Task item:
In the data below, find the lines containing "under" and say how many there are, nothing more.

☆ ☆ ☆ ☆

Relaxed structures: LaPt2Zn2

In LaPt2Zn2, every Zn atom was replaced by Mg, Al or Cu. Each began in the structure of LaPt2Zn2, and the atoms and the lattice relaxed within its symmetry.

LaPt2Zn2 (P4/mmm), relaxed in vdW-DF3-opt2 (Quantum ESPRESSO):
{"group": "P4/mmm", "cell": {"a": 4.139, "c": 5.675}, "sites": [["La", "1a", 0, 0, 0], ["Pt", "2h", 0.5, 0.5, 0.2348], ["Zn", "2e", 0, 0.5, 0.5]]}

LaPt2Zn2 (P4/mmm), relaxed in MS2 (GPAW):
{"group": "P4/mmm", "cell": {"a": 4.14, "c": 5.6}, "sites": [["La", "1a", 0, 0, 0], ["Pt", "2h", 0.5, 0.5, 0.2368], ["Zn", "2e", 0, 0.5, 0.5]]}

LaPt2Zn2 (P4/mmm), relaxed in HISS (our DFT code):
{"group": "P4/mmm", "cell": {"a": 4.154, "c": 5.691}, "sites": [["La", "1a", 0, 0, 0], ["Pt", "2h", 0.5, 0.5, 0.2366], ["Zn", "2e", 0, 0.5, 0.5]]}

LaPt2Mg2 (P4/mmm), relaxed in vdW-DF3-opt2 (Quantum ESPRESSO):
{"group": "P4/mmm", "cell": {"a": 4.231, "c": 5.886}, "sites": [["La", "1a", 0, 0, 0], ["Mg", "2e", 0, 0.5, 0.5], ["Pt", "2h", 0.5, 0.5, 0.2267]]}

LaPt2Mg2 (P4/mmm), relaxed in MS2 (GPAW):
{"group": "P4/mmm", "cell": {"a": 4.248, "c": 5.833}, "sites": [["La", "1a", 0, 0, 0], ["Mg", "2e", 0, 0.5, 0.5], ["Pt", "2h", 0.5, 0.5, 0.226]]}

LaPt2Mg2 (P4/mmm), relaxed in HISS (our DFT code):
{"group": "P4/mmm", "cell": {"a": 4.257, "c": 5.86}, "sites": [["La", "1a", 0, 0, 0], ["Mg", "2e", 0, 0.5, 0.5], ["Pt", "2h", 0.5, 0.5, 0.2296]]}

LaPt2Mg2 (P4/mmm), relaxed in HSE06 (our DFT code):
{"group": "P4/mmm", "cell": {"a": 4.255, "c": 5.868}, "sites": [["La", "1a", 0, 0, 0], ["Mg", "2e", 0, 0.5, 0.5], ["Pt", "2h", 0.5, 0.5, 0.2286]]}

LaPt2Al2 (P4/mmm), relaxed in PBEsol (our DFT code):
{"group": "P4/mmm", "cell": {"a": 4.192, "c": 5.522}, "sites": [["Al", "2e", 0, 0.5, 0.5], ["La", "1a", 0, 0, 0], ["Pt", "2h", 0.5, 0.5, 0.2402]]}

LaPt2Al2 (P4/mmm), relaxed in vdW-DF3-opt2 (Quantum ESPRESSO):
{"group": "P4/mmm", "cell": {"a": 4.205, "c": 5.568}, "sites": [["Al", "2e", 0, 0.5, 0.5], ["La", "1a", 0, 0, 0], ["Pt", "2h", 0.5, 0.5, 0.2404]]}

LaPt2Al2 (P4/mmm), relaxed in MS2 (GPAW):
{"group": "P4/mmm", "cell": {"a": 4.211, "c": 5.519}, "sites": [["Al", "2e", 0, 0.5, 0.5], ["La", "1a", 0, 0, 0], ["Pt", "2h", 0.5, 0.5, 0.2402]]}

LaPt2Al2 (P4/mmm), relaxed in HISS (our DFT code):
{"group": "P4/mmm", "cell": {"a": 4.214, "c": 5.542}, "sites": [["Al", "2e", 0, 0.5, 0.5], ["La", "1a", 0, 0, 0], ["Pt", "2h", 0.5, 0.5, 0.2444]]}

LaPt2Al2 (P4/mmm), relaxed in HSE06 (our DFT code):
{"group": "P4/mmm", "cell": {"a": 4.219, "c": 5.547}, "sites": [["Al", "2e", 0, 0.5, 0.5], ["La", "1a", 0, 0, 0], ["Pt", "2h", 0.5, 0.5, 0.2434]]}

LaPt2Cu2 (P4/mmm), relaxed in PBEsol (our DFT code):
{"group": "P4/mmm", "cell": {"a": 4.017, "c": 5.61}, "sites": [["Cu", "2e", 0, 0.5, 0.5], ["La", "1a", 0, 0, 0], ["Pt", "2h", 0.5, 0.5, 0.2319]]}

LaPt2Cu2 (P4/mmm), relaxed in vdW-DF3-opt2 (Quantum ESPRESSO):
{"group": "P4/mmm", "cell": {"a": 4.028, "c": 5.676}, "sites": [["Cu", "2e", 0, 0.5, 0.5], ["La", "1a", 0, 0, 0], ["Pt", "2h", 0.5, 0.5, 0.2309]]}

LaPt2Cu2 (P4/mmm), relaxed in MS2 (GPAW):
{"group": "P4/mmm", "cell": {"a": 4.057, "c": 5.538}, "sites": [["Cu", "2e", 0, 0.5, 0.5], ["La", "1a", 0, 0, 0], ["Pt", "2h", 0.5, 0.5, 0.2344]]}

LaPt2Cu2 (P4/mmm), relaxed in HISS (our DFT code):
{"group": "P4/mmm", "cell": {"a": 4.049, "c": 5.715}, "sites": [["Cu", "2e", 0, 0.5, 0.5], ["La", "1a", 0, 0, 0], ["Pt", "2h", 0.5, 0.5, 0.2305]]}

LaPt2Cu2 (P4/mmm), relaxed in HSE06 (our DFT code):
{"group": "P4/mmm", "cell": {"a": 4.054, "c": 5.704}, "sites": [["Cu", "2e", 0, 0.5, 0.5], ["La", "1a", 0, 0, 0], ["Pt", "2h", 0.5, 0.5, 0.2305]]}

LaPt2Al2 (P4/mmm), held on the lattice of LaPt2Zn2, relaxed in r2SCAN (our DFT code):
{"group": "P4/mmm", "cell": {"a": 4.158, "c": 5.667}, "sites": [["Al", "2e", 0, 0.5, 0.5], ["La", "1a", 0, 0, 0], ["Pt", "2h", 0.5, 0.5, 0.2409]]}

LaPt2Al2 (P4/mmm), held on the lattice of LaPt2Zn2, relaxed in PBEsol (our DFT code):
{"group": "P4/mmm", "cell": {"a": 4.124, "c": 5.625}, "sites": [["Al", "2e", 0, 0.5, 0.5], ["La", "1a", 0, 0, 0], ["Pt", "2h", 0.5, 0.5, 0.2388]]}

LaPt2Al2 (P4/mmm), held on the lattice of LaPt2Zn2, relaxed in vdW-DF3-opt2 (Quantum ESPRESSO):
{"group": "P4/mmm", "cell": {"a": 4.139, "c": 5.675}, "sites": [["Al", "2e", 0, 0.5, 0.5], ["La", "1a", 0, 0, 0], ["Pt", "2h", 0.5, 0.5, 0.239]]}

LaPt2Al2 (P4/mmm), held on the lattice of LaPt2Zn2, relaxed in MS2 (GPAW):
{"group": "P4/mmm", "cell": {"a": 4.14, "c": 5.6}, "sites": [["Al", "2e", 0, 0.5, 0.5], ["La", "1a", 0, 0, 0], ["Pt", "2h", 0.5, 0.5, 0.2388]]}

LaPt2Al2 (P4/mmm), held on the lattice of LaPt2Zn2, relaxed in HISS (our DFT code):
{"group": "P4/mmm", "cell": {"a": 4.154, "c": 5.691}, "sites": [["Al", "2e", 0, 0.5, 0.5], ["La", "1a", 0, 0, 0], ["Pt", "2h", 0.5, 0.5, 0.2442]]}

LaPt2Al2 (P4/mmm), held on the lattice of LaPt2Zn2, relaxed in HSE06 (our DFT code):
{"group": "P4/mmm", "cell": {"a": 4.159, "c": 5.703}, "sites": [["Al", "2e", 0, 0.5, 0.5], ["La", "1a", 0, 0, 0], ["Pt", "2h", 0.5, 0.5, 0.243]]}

☆ ☆ ☆ ☆

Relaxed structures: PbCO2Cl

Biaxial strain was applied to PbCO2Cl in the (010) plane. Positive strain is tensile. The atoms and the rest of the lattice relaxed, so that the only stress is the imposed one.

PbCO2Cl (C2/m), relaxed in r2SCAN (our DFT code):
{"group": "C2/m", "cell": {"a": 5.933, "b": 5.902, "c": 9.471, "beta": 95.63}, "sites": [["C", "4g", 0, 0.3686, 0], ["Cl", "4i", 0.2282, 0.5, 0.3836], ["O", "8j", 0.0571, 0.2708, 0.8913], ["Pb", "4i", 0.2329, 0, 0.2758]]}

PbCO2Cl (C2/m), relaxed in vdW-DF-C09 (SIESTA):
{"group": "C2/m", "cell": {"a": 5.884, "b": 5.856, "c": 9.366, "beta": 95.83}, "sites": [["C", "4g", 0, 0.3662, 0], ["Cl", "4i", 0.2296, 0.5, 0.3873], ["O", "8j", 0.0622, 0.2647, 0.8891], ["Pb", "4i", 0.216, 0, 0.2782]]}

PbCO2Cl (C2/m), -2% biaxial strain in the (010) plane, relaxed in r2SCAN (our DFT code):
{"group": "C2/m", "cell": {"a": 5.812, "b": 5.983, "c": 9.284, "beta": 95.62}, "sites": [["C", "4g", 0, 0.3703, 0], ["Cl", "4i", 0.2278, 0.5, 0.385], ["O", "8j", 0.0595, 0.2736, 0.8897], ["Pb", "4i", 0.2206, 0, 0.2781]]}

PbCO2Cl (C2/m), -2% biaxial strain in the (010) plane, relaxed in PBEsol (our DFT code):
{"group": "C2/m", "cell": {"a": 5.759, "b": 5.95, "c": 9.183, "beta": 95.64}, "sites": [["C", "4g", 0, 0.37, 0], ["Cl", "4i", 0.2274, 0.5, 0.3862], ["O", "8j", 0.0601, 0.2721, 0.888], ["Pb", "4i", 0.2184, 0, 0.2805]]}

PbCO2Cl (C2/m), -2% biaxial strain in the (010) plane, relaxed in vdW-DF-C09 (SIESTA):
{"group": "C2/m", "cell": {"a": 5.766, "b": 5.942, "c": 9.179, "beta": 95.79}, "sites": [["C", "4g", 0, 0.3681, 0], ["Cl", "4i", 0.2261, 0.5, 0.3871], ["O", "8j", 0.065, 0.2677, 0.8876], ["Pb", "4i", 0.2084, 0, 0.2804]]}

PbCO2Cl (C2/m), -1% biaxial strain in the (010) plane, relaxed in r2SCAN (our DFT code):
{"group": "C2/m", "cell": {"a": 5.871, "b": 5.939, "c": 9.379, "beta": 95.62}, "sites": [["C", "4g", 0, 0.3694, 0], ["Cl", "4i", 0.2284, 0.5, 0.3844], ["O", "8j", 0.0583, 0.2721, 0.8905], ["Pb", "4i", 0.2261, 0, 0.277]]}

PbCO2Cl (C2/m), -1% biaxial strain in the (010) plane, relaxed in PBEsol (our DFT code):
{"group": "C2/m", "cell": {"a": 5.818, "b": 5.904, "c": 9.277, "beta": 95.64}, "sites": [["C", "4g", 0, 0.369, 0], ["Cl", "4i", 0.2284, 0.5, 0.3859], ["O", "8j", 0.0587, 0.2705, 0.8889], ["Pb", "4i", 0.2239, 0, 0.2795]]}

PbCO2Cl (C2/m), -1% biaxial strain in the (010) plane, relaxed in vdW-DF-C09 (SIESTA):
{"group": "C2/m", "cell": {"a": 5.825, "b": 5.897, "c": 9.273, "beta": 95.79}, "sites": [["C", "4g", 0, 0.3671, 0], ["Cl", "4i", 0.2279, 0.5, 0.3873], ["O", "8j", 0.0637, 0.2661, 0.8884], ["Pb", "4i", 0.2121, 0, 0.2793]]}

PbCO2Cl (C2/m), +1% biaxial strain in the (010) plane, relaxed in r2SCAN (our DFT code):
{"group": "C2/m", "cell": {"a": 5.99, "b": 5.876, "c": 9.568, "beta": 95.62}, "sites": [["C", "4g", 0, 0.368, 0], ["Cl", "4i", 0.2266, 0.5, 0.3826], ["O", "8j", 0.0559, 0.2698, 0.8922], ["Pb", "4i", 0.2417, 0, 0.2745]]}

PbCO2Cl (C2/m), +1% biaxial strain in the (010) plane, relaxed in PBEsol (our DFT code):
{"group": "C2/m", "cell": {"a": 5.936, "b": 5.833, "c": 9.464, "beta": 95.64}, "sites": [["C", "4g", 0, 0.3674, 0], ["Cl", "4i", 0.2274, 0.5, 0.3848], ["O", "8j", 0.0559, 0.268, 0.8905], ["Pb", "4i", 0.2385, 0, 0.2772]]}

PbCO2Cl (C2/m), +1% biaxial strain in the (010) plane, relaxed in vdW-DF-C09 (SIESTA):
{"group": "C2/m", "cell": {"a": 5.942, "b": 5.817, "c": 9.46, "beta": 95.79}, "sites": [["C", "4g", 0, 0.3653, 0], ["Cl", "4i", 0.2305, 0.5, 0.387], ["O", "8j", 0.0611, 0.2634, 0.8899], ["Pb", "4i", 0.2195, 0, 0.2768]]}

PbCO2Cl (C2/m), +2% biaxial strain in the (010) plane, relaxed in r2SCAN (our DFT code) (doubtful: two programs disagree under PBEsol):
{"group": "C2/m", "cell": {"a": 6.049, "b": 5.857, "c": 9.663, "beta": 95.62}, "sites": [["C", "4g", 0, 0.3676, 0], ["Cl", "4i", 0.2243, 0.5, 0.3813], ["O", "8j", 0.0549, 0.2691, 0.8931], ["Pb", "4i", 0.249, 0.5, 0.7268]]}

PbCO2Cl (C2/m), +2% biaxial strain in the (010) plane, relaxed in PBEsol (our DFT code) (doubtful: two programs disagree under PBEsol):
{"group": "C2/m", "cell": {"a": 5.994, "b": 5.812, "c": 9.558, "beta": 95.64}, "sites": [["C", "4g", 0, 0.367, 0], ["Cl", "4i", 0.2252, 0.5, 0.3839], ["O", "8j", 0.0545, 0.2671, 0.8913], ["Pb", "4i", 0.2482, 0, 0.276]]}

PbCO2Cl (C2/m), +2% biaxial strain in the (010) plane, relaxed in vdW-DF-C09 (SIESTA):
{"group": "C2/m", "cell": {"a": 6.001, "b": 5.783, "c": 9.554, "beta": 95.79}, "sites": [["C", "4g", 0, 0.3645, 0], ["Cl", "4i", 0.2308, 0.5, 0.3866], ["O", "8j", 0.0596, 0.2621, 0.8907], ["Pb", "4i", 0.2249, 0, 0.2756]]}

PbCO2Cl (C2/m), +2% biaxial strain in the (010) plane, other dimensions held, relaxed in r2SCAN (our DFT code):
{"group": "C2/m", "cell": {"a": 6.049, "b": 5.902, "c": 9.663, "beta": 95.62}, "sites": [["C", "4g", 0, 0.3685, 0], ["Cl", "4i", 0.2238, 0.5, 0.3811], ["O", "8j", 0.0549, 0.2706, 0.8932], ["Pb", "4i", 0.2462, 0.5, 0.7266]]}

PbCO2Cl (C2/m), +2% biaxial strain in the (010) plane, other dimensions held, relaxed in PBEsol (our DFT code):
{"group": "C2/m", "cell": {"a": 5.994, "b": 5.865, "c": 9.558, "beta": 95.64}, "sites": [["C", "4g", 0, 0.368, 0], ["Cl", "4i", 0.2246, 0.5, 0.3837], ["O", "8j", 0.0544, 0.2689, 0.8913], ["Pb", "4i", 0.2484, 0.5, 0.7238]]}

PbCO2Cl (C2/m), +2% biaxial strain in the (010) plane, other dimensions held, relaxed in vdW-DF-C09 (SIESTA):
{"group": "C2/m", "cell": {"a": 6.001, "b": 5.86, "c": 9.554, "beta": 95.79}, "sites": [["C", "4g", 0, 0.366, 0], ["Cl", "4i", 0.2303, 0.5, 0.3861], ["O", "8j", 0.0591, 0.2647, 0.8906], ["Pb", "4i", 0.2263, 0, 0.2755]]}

☆ ☆ ☆ ☆

Answer to this exercise:
2